Recycling plastic products is a challenge. Not only are a limited number of types of plastic recyclable, but because the recycling process also breaks down polymer chains and degrades the materials’ quality, many can only be recycled a few times. As a result, recycled plastics tend to be suitable for use only in low-value products, such as single-use grocery bags.
A new type of plastic could change that. A team led by Whiting School engineer Thao “Vicky” Nguyen, a professor in the Department of Mechanical Engineering and a member of both the Hopkins Extreme Materials Institute and the Institute for NanoBioTechnology, is developing an approach that promises to turn difficult-to-recycle plastics into a tougher material suitable for use in high-performance and high-value products. The work is funded through a four-year, $1.8 million grant that is part of the National Science Foundation’s Designing Materials to Revolutionize and Engineer our Future program.
“Our goal is to yield a plastic material that is stronger and tougher than conventional recycled plastics and that can have the same consistent properties as traditional plastics,” says Nguyen. “We are hopeful that creating sustainable plastics will reduce the environmental impact of plastics production.”
The team will produce the material by melting and blending two common but difficult-to-recycle plastic polymers: polyethylene and isotactic polypropylene. The researchers are developing a computational, data-driven methodology called Materials Architected by Adaptive Processing, or MAAP, to design the microstructure of the blend and control its processing, ensuring the production of high-value plastics with consistent strength and toughness properties.
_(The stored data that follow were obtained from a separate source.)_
First-principles data

compound  space group  system  theory  remark  result  measured
Pb6OTe5  C2/m  -  DFT-PBE  -  harmonic average of the effective mass of holes over crystal directions 0.194 m0  -
zirconium chloride  #13  -  DFT-PBE  doubtful  harmonic average of the effective mass of holes over crystal directions 1.917 m0  -
gallium monophosphide  -  -  TASK  -  harmonic average of the effective mass of holes over crystal directions 0.244 m0  hole mass 0.6 m_e (cubic)
InAl5Te3Se3  -  2D sheet, biaxial in-plane strain ε = +2%  DFT-r2SCAN  -  harmonic average of the effective mass of holes over crystal directions 2.304 m0; energy difference ΔE with respect to the unstrained lattice 6.931 meV per atom; mean in-plane stress (σxx + σyy)/2 (negative in compression) 1.581 N/m  -
HfSSe  C2/m  -  LDA (VWN)  doubtful: the gap is so narrow that the bands may be inverted  harmonic average of the effective mass of holes over crystal directions 0.248 m0  -
dithallium carbonate  #193  -  rSCAN  -  harmonic average of the effective mass of holes over crystal directions 0.399 m0  -
PtSn2Hf2S10  #156  -  DFT (LDA)  -  harmonic average of the effective mass of holes over crystal directions 1.627 m0  -
ordered Ge1.5Si1.5N4  #44  +3% equibiaxial strain in (001)  DFT-PBE  -  harmonic average of the effective mass of holes over crystal directions 0.735 m0  -
CdSnSe2  #160  -  PBE+SOC  -  harmonic average of the effective mass of holes over crystal directions 0.652 m0  -
Ti2CuLaO6  #123  -  revPBE  doubtful  harmonic average of the effective mass of holes over crystal directions 3.972 m0  -
W2InCuO8  #15  +1.2% equibiaxial strain in (100)  DFT-PBEsol  -  harmonic average of the effective mass of holes over crystal directions 1.612 m0; energy difference ΔE with respect to the unstrained lattice 1.952 meV per atom; avg. in-plane stress (+ = tension) 2.515 GPa  -
VTaCu6Se8  #115  -1% equibiaxial strain in (001)  DFT-PBEsol  -  harmonic average of the effective mass of holes over crystal directions 0.565 m0; energy difference ΔE with respect to the unstrained lattice 1.468 meV per atom; avg. in-plane stress (+ = tension) -0.973 GPa  -
ZnCo3F8  #10  -  DFT-PBEsol  doubtful: the gap is so narrow that the bands may be inverted  harmonic average of the effective mass of holes over crystal directions 5.947 m0  -
ordered PbZr0.5Ti0.5O3  #123  -  DFT-r2SCAN  doubtful  harmonic average of the effective mass of holes over crystal directions 0.483 m0  -
AlY2BN4  #8  at p = 7.5 GPa  GLLB-SC  -  harmonic average of the effective mass of holes over crystal directions 2.052 m0  -
calcite-type zinc(II) carbonate  -  +0.8% equibiaxial strain in (0001)  DFT-r2SCAN  -  harmonic average of the effective mass of holes over crystal directions 1.684 m0; energy difference ΔE with respect to the unstrained lattice 1.108 meV per atom; avg. in-plane stress (+ = tension) 2.365 GPa  -
NbReS4  -  sheet, +1.6% biaxial strain in its plane  DFT-PBEsol  -  harmonic average of the effective mass of holes over crystal directions 1.461 m0  -
SnCdO2  P4mm  -  PBE+D3  -  harmonic average of the effective mass of holes over crystal directions 0.692 m0  -
ordered MoSSe0.25Te0.75  #6  -  DFT (LDA)  -  harmonic average of the effective mass of holes over crystal directions 1.214 m0  -
half-Heusler titanium cobalt antimonide  #216  at p = 4 GPa  DFT-r2SCAN  -  harmonic average of the effective mass of holes over crystal directions 0.708 m0  TiCoSb (half-Heusler C1b, F-43m) at ambient pressure: hole mass 0.59 m_e (single crystal, light holes, ARPES)
Sn6MgZnO8  -  sheet  DFT-r2SCAN  -  harmonic average of the effective mass of holes over crystal directions 6.087 m0  -
orthorhombic silicon(IV) sulfide  -  -  PBE+D3(BJ)  -  harmonic average of the effective mass of holes over crystal directions 1.530 m0  -
LaTaO4  P2/c  -1% uniaxial strain along [001]  DFT-r2SCAN  -  harmonic average of the effective mass of holes over crystal directions 1.844 m0; energy difference ΔE with respect to the unstrained lattice 0.811 meV per atom; uniaxial stress (+ tensile, − compressive) -1.857 GPa  -
ScSi2NbO8  #119  -1.2% equibiaxial strain in (110)  LAK  -  harmonic average of the effective mass of holes over crystal directions 2.559 m0; energy difference ΔE with respect to the unstrained lattice 3.598 meV per atom; avg. in-plane stress (+ = tension) -4.469 GPa  -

Calculated properties

Ca3GeN3 (space group R-3) was studied in r²SCAN, where its theoretical density equals 3.45 g/cc, its signed distance to the hull of all other phases (positive above) equals -3 meV atom⁻¹ and its cohesive energy equals 4.49 eV per atom.

Within r²SCAN+U, wolframite-type manganese(II) molybdate is found to have a theoretical density of 5.20 g/cc and a signed distance to the hull of all other phases (positive above) of -78 meV atom⁻¹. Experiment gives MnMoO4 (monoclinic, C2/m) a density of 4.05 g/cm³ (298 K).

Within r²SCAN, NbTaO₅ (space group P1̄) is found to have a theoretical density of 6.98 g/cc, a signed distance to the hull of all other phases (positive above) of 3 meV atom⁻¹ and a cohesive energy of 7.07 eV per atom.

Within r²SCAN+U+rVV10, molybdenum oxide trifluoride (space group Imm2) is found to have a theoretical density of 4.46 g/cc and a signed distance to the hull of all other phases (positive above) of 44 meV atom⁻¹.

GaIn₃Sr₂As₄ (space group P3m1) was studied in r²SCAN, where its theoretical density equals 5.37 g/cc, its signed distance to the hull of all other phases (positive above) equals 15 meV atom⁻¹ and its cohesive energy equals 3.30 eV per atom.

Within r²SCAN, Hf₁₈Al₃Ca₂N₂₃ (space group R3m) is found to have a theoretical density of 11.41 g/cc, a signed distance to the hull of all other phases (positive above) of 42 meV atom⁻¹, a cohesive energy of 7.03 eV per atom and a density of states at the Fermi level of 0.22 per eV per atom.

Within r²SCAN, WYB₄ (space group Pbam) is found to have a theoretical density of 8.25 g/cc, a signed distance to the hull of all other phases (positive above) of -44 meV atom⁻¹ and a cohesive energy of 6.78 eV per atom.

Sn₃CuBiSe₅ (space group P3m1) was studied in r²SCAN, where its theoretical density equals 6.47 g/cc, its signed distance to the hull of all other phases (positive above) equals 55 meV atom⁻¹ and its cohesive energy equals 3.22 eV per atom.

Within r²SCAN+rVV10, BeZnSe₂ (space group I4̄2d) is found to have a theoretical density of 4.93 g/cc, a signed distance to the hull of all other phases (positive above) of 9 meV atom⁻¹ and a cohesive energy of 3.62 eV per atom.

Within r²SCAN, Ge₃SiO₈ (space group P2₁/c) is found to have a theoretical density of 5.78 g/cc and a cohesive energy of 5.29 eV per atom.

Within r²SCAN, rock-salt YN (space group Fm-3m) is found to have a theoretical density of 5.83 g/cc, a signed distance to the hull of all other phases (positive above) of -334 meV atom⁻¹ and a cohesive energy of 6.41 eV per atom. In the lab, it shows a density of 5.9 g/cm³ (cubic, theoretical density) and a cohesive energy of 1197 kJ/mol (heats of formation).

Al₈Ba₄O₁₅ (space group P6₃22) was studied in r²SCANh, where its theoretical density equals 4.10 g/cc and its signed distance to the hull of all other phases (positive above) equals 26 meV atom⁻¹.

FeZn₃B₆O₁₃ (space group Cm) was studied in r²SCAN+U, where its theoretical density equals 4.16 g/cc and its signed distance to the hull of all other phases (positive above) equals 0 meV atom⁻¹.

BiSbO₃ (space group Pnma) was studied in r²SCAN+D4, where its theoretical density equals 7.26 g/cc.

Within r²SCAN, SnHfO₄ (space group Pmmm) is found to have a theoretical density of 8.10 g/cc, a signed distance to the hull of all other phases (positive above) of 25 meV atom⁻¹ and a cohesive energy of 6.31 eV per atom.

Within r²SCAN+U, HgNiPtO4 (space group P4122) is found to have a theoretical density of 9.90 g/cc and a signed distance to the hull of all other phases (positive above) of -22 meV atom⁻¹.

Au₂Pd₇La₃ (space group P4/mmm) was studied in r²SCAN+rVV10, where its theoretical density equals 11.45 g/cc, its signed distance to the hull of all other phases (positive above) equals 25 meV atom⁻¹, its cohesive energy equals 5.07 eV per atom and its density of states at the Fermi level equals 0.11 per eV per atom.

Within r²SCAN+rVV10, AgTmTe₂ (space group P3m1) is found to have a theoretical density of 7.23 g/cc and a signed distance to the hull of all other phases (positive above) of 38 meV atom⁻¹. In the lab, it shows a density of 7.93 g/cm³ (trigonal, CuScS2 type, X-ray).

TaBeB (space group C2/m) was studied in r²SCAN, where its theoretical density equals 11.25 g/cc, its signed distance to the hull of all other phases (positive above) equals 33 meV atom⁻¹, its cohesive energy equals 6.68 eV per atom and its density of states at the Fermi level equals 0.07 per eV per atom.

pyrochlore gadolinium titanate was studied in r²SCAN+U, where its theoretical density equals 6.56 g/cc and its signed distance to the hull of all other phases (positive above) equals -16 meV atom⁻¹. Experimentally, Gd2Ti2O7 (Fd-3m) has a density of 6660 kg/m³.

Al₄Sc₂C₅ (space group R3̄m) was studied in r²SCAN, where its theoretical density equals 3.27 g/cc, its signed distance to the hull of all other phases (positive above) equals 201 meV atom⁻¹, its cohesive energy equals 5.80 eV per atom and its density of states at the Fermi level equals 0.55 per eV per atom.

MnCaSiS₄ (space group I4̄) was studied in r²SCAN, where its theoretical density equals 2.72 g/cc and its cohesive energy equals 4.43 eV per atom.

Within r²SCAN, Rh₃ScO₆ (space group R3) is found to have a theoretical density of 6.87 g/cc, a signed distance to the hull of all other phases (positive above) of 29 meV atom⁻¹ and a cohesive energy of 5.33 eV per atom.

Tl2Sn2TeS4 (space group C2/c) was studied in r²SCAN+rVV10, where its theoretical density equals 6.01 g/cc, its signed distance to the hull of all other phases (positive above) equals 8 meV atom⁻¹ and its cohesive energy equals 3.41 eV per atom.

The researchers note that their approach considers the variability of recycled plastic materials. For example, if plastic pellets from a recycling plant have significant impurities, the resulting polymer melt will be thinner. Their method should be able to adjust the temperature and pressure conditions of the processing line to produce a consistent blend.
Such an innovation will give plastics a second life; the recycled plastic created by MAAP will be exceptionally durable, meaning the material can be used in everything from appliances and construction products to personal protective equipment, like body armor, adds Nguyen.
The team hopes MAAP will allow other researchers to turn recycled materials into plastic polymer blends with superior properties.
“One of the broader goals for the project is to develop a database to make materials data more accessible for everyone,” says Nguyen.